Randolph Community College is an ADA compliant institution. The College does not discriminate on the basis of disability in the admissions process or in access to its programs, services and/or activities for qualified individuals who meet essential eligibility requirements. The College will provide reasonable accommodations for documented disabilities of individuals who are eligible to receive or participate in college programs, services and/or activities. Student Services provides a disability counselor to assist students in requesting disability related accommodations. If a student believes that he/she cannot meet one or more of the essential functions without accommodations, the student is encouraged to disclose the disability to the disability counselor as soon as possible.

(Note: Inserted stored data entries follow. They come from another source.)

A fitted model's guesses for materials that may not exist (not first-principles results).

Mn$_5$Co$_6$P$_4$ (space group Fmmm, #69) by ML-DFT-r2SCAN => degree of spin polarization of the current 48 %
Zr$_2$TaGe$_2$ (space group P4/mbm, #127) by ML-DFT-r2SCAN => λ × ρ$_0$ 21.4 ×10⁻¹⁶ Ω m²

Machine-learning estimates for known or invented materials (not simulated directly):

[ML-DFT (r2SCAN)] Au2IrMg5 in Pbam: ρ(300 K) = 14.5 uOhm cm
[ML-DFT (r2SCAN)] Ni5ThSi in P4/mmm: plasma frequency ω_p = 3.33 eV
[ML-r²SCAN+rVV10] CuPd(110) on top of scheelite-structured SrMoO4(112) (remark: this method failed a lab check): work of separation W_sep = 0.78 J m⁻²
[ML-hybrid DFT (HSE06)] YBO2Se in Cmc21, Ir on B's site (remark: further charges may be stable): ε(0/-) − E_v = 1.73 eV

# Estimates from a network trained on simulations for known or invented materials (not simulated directly)

NiAl2O4 (P4122), at 300 K
functional: ML-r2SCAN+U
lattice thermal conductivity (c): 38 W/(m K)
{"formula": "Bi5Te7", "sg": "C2/m, monoclinic", "xc": "ML-r²SCAN+rVV10", "interband part of Im ε(ω) at a photon energy of 0.75 eV": 15.7}
{"formula": "Mg14ZnIr3Ru4", "sg": "P3, trigonal", "xc": "ML-r2SCAN meta-GGA", "interband part of Im ε(ω) at a photon energy of 0.75 eV": 45.7}
{"formula": "LaPdAuP2", "sg": "I-4m2", "xc": "ML-r2SCAN meta-GGA", "interband part of Im ε(ω) at a photon energy of 0.75 eV": 23.7}
{"formula": "Mg3Ta4MnZn7B", "sg": "P4/mmm", "xc": "ML-r2SCAN meta-GGA", "interband part of Im ε(ω) at a photon energy of 0.75 eV": 37.3}
{"formula": "Mg2TiPd3", "sg": "Cmmm, orthorhombic", "xc": "ML-r2SCAN meta-GGA", "interband part of Im ε(ω) at a photon energy of 0.75 eV": 46.0}
{"formula": "Ca4Zn5CuPt2", "sg": "Cmmm, orthorhombic", "xc": "ML-r2SCAN meta-GGA", "interband part of Im ε(ω) at a photon energy of 0.75 eV": 50.3}
{"formula": "Zn5InAs", "sg": "P4/mmm, tetragonal", "xc": "ML-r2SCAN meta-GGA", "interband part of Im ε(ω) at a photon energy of 0.75 eV": 72}
{"formula": "La2ZrZn16", "sg": "R3m, rhombohedral", "xc": "ML-r2SCAN meta-GGA", "interband part of Im ε(ω) at a photon energy of 0.75 eV": 54}
{"formula": "Zr4Co7Ge6", "sg": "Im-3m, cubic", "xc": "ML-r2SCAN meta-GGA", "interband part of Im ε(ω) at a photon energy of 0.75 eV": 23.1}
{"formula": "Zr2Pd2In3", "sg": "C2/m, monoclinic", "xc": "ML-r2SCAN meta-GGA", "interband part of Im ε(ω) at a photon energy of 0.75 eV": 42.5}
{"formula": "Ni5Be4Si4", "sg": "P-43m", "xc": "ML-r2SCAN meta-GGA", "interband part of Im ε(ω) at a photon energy of 0.75 eV": 26.5}
{"formula": "YHf4Ga8", "sg": "I4/mmm, tetragonal", "xc": "ML-r2SCAN meta-GGA", "interband part of Im ε(ω) at a photon energy of 0.75 eV": 42.4}
{"formula": "Y14Sc28Ta3W3", "sg": "Cmmm, orthorhombic", "xc": "ML-r2SCAN meta-GGA", "interband part of Im ε(ω) at a photon energy of 0.75 eV": 46.1}
{"formula": "ZrMnZn2", "sg": "Cmcm, orthorhombic", "xc": "ML-r2SCAN meta-GGA", "interband part of Im ε(ω) at a photon energy of 0.75 eV": 38.4}
{"formula": "CaAuZn2Ga", "sg": "Imm2", "xc": "ML-r2SCAN meta-GGA", "interband part of Im ε(ω) at a photon energy of 0.75 eV": 31.6}
{"formula": "Th7Rh3", "sg": "P-1, triclinic", "xc": "ML-r2SCAN meta-GGA", "interband part of Im ε(ω) at a photon energy of 0.75 eV": 97}
{"formula": "La2ScNi4As3", "sg": "P-4m2, tetragonal", "xc": "ML-r2SCAN meta-GGA", "interband part of Im ε(ω) at a photon energy of 0.75 eV": 29.0}
{"formula": "SrRhPtSn2", "sg": "P4/nmm, tetragonal", "xc": "ML-r2SCAN meta-GGA", "interband part of Im ε(ω) at a photon energy of 0.75 eV": 49.2}
{"formula": "Sc2ZrGe3", "sg": "Cmcm, orthorhombic", "xc": "ML-r2SCAN meta-GGA", "interband part of Im ε(ω) at a photon energy of 0.75 eV": 33.8}
{"formula": "La3Zn", "sg": "Immm", "xc": "ML-r2SCAN meta-GGA", "interband part of Im ε(ω) at a photon energy of 0.75 eV": 54}
{"formula": "Zn2NbPd", "sg": "P4/mmm", "xc": "ML-r2SCAN meta-GGA", "interband part of Im ε(ω) at a photon energy of 0.75 eV": 45.9}
{"formula": "HfRuSc5", "sg": "P4/mmm", "xc": "ML-r2SCAN meta-GGA", "interband part of Im ε(ω) at a photon energy of 0.75 eV": 39.7}
{"formula": "KCuNbPtSe2", "sg": "Cmcm, orthorhombic", "xc": "ML-r²SCAN+rVV10", "interband part of Im ε(ω) at a photon energy of 0.75 eV": 4.78}
{"formula": "YPt3Zn2", "sg": "P6_3/mmc, hexagonal", "xc": "ML-r2SCAN meta-GGA", "interband part of Im ε(ω) at a photon energy of 0.75 eV": 55}
{"formula": "ZrMo2Ni9", "sg": "P-1, triclinic", "xc": "ML-r2SCAN meta-GGA", "interband part of Im ε(ω) at a photon energy of 0.75 eV": 63}
{"formula": "Ca3ScAl8", "sg": "R3m, rhombohedral", "xc": "ML-r2SCAN meta-GGA", "interband part of Im ε(ω) at a photon energy of 0.75 eV": 43.4}
{"formula": "Ti4GaAlSi2", "sg": "P-6m2, hexagonal", "xc": "ML-r2SCAN meta-GGA", "interband part of Im ε(ω) at a photon energy of 0.75 eV": 34.9}
{"formula": "TbMgGa3", "sg": "I4mm, tetragonal", "xc": "ML-r2SCAN meta-GGA", "interband part of Im ε(ω) at a photon energy of 0.75 eV": 46.5}
{"formula": "TaV8", "sg": "I4/mmm, tetragonal", "xc": "ML-r2SCAN meta-GGA", "interband part of Im ε(ω) at a photon energy of 0.75 eV": 40.5}
{"formula": "Ca3Ni2V4", "sg": "C2/m, monoclinic", "xc": "ML-r2SCAN meta-GGA", "interband part of Im ε(ω) at a photon energy of 0.75 eV": 38.8}
{"formula": "PdCo4In4", "sg": "I4/mmm", "xc": "ML-r2SCAN meta-GGA", "interband part of Im ε(ω) at a photon energy of 0.75 eV": 36.8}
{"formula": "BaPd2Zn3", "sg": "P6/mmm, hexagonal", "xc": "ML-r2SCAN meta-GGA", "interband part of Im ε(ω) at a photon energy of 0.75 eV": 40.0}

Students must certify the ability to meet essential functions of the curriculum by a signed statement when they begin the program.


Randolph Community College’s Computer-Integrated Machining program has been designated a Haas Technical Education Center by Haas Automation. Randolph Community College is one of about 1,100 schools nationwide to be awarded this designation. To qualify, a school must meet quality standards established by Haas and the HTEC Council. Haas Automation is the largest Computer Numerical Control (CNC) machine tool builder in the world. This allows our students the opportunity to learn the latest CNC programming applications on Haas machines. This is the same type of programming and equipment students will be exposed to when they go to work in the machining industry.


Randolph Community College's Computer-Integrated Machining program is accredited by the National Institute for Metalworking Skills.